Data that enable the analysis of landscape and settlements exist in a variety of formats, scales, and map projections. Environmental data such as geology or soil maps and topographic maps providing height and slope information area also readily available in printed format. Archaeological site locations and artifact assemblages can be gleaned from published surveys and excavation reports. Yet each of these sources of data indicates either researcher bias in scale or extent, format limitations, or retains grid projections no longer in preferred use.
 
Geographic Information Systems (GIS) facilitate the integration and analysis of these disparate data types. What once took a great amount of time and intuition using paper maps has been greatly simplified using digital information in GIS, allowing more complex and difficult questions to be asked and answered in a short amount of time. My research project here illustrates this point. After constructing a database holding various details about site locations and material culture, a re-assessment of various claims about the Chalcolithic culture of the northern Negev was made.
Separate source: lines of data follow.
Q: What does r2SCAN give for CaYPt2 (P4/mmm) (-1.5% uniaxial strain along [001])?
A: The average volume per atom is 21.0 A^3/atom.

Q: What does r2SCAN give for B2Al3N3P2 (R3m)?
A: The average volume per atom is 11.4 A^3/atom.

Q: What does PBEsol give for β-Cu2HgI4 (I-42m) (+1.5% uniaxial strain along [001])?
A: The average volume per atom is 31.9 A^3/atom.
In the lab, unstrained Cu2HgI4 (I-42m) shows a volume of 32.45 Å³/atom (diffraction).

Q: What does vdW-DF3-opt2 give for Ba2ReH7 (Cm) (-1.6% biaxial strain in the (001) plane)?
A: The average volume per atom is 13.9 A^3/atom.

{"formula": "Bi1 Hf2 K1 O6", "sg": "Amm2, No. 38", "case": "(001) biaxial strain, ε_∥ = +4.5%, ε_⊥ = 0", "xc": "HSE06@PBE", "theoretical bandgap energy [eV]": 4.68}
{"formula": "Au2 In1 Pd1 Sn4", "sg": "P2/m, No. 10", "case": "+0.75% isotropic strain within the (001) plane", "xc": "r²SCAN", "theoretical bandgap energy [eV]": 0.00}
{"formula": "ZrSnS4", "case": "sheet", "xc": "DFT-LDA", "remark": "doubtful: the gap is so narrow that the bands may be crossed or inverted", "theoretical bandgap energy [eV]": 0.14}
{"formula": "4H-silicon carbide", "sg": "P6_3mc, No. 186", "case": "starting from P63mc structure 1", "lab value": "band gap 3.26 eV (4H, 300 K)", "xc": "GGA-PBE", "theoretical bandgap energy [eV]": 2.22}
{"formula": "Ca1 H4 Mg1", "sg": "P2_1/m, No. 11", "case": "-0.75% isotropic strain within the (010) plane", "xc": "HSE06@PBE", "theoretical bandgap energy [eV]": 3.36}
{"formula": "I1 Mg1 Sc1 Se2", "sg": "I-4m2, No. 119", "case": "+2.25% [001]/[100] shear strain", "xc": "HSE", "theoretical bandgap energy [eV]": 2.68}
{"formula": "Cu2CoSnS4 (copper cobalt tin sulfide)", "sg": "Fmm2, No. 42", "case": "+2% [001] uniaxial strain", "xc": "GGA-PBEsol", "theoretical bandgap energy [eV]": 0.00}
{"formula": "CuAu-ordered Ga0.5Al0.5N", "xc": "revTPSS", "theoretical bandgap energy [eV]": 2.75}
{"formula": "Al1 Fe1 Pt1 Rh1", "sg": "Pmmm, No. 47", "xc": "r²SCAN+rVV10", "theoretical bandgap energy [eV]": 0.00}
{"formula": "Ba2 O6 Sn1 Ti1", "sg": "Pmm2, No. 25", "xc": "GGA-PBEsol", "theoretical bandgap energy [eV]": 2.02}
{"formula": "BaCaF2Cl2", "sg": "R-3m", "case": "at 2 GPa", "xc": "HSE06@PBE", "theoretical bandgap energy [eV]": 5.33}
{"formula": "ordered Sn0.25Ge0.25Si0.5O2", "sg": "Imm2, No. 44", "xc": "AM05", "theoretical bandgap energy [eV]": 2.54}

DFT results

When Ti (P63/mmc) is measured, the volume is 17.64 Å³/atom (diffraction).
Task: estimate the PBE result for Ti (titanium) (Fm-3m).
Answer: mean atomic volume 17.4 Å^3/atom

Q: What does GW (G₀W₀@PBE) give for HfSiC2 (R3m)?
A: The theoretical VBM–CBM gap is 1.63 eV.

As measured, unstrained CdSe (P63mc) has a thermal conductivity of 0.063 W/(cm K), or 6.3 W/(m K) (300 K). As measured, unstrained CdSe (hexagonal, point group 6mm, P63mc) has a thermal conductivity of 6.2 W/(m K) (single crystal, in the basal plane, 293 K) and a thermal conductivity of 6.9 W/(m K) (single crystal, along c, 293 K). We ran PET-MAD-S 1.6 (machine-learned potential) on cadmoselite (CdSe) (+1.5% uniaxial strain along [11-20]) (remark: doubtful) and found that its mean lattice thermal conductivity at 300 K is 7.420 W/(m K), its lattice thermal conductivity across the c axis at 300 K is 7.118 W/(m K), its lattice thermal conductivity along the c axis at 300 K is 8.023 W/(m K) and its mean lattice thermal conductivity at 300 K with a single isotope of each element is 7.581 W/(m K).
We ran PBEsol on ScCa2BiO6 in R3 and found that its calculated smallest direct gap is 2.367 eV.
We ran r2SCAN on BaPdO3 in C2/m and found that its shortest distance from Pd to another atom is 2.008 Å.
We ran PBEsol+DMFT on TaW2MoP4 in Amm2 and found that its calculated band gap is 0.00 eV.
We ran optB88-vdW on CaLaIr2Sn2 in P4mm and found that its density of states within about 0.4 eV of the Fermi level is 0.591 states/eV per atom.
We ran r2SCAN on Sr2PAt in R-3m and found that its static permittivity is 10.8.
When Sr2CaRuO6 in I4/m is calculated with SevenNet-0 (machine-learned potential) (remark: without LO-TO splitting), the top optical phonon is 698 cm⁻¹.
When TiSnPtS6 in R3 (-1.2% biaxial strain in the (0001) plane) is calculated with HLE16, the calculated smallest direct gap is 1.069 eV.
When LiSi in P3m1 is calculated with r2SCAN+D3(BJ), the density of states within about 0.2 eV of the Fermi level is 0.067 states/eV per atom.
When BaInSb in P3m1 is calculated with PBEsol, the bulk modulus is 33 GPa.
When BaCu2Te2 in P-3m1 is calculated with BEEF-vdW, the hole mass (harmonic mean over directions) is 0.215 m_e.
When CeAu2Al in Fm-3m is calculated with r2SCAN (remark: doubtful), the volume is 21.1 Å³ per atom.
When Mg0.5Zn0.5O (alloy, P63mc) is measured, the band gap is 4.5 eV (film). We ran HSE06 on ordered Mg0.5Zn0.5O in R3m (at 5 GPa) and found that its calculated smallest direct gap is 3.499 eV.
When GaN (P63mc) is measured, the volume is 11.52 Å³/atom (diffraction). We ran GFN1-xTB (tight binding) on GaN in P42/mnm and found that its volume is 13.6 Å³ per atom.
When Hf3Mn2Pd in P4/mmm is calculated with BLYP, the volume is 17.2 Å³ per atom.
When MnP-type PdSi in Pnma (-2% biaxial strain in the (001) plane) is calculated with PET-OMAD-S (machine-learned potential), the lowest optical phonon at the zone centre (negative if imaginary) is 99.55 cm⁻¹.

This involved testing hypotheses about Late Neolithic and Chalcolithic population pressure using formulae from demographic archaeologists in conjunction with site catchment analysis, examining the amount of regularity between site clusters along the Nahal Beersheba and Nahal Besor, and estimating the population density and site size using both environmental and archaeological data. While these results are in no way final, the possibility of future experimentation with and refinement of these conclusions in a digital environment make GIS a valuable tool in the archaeological toolkit.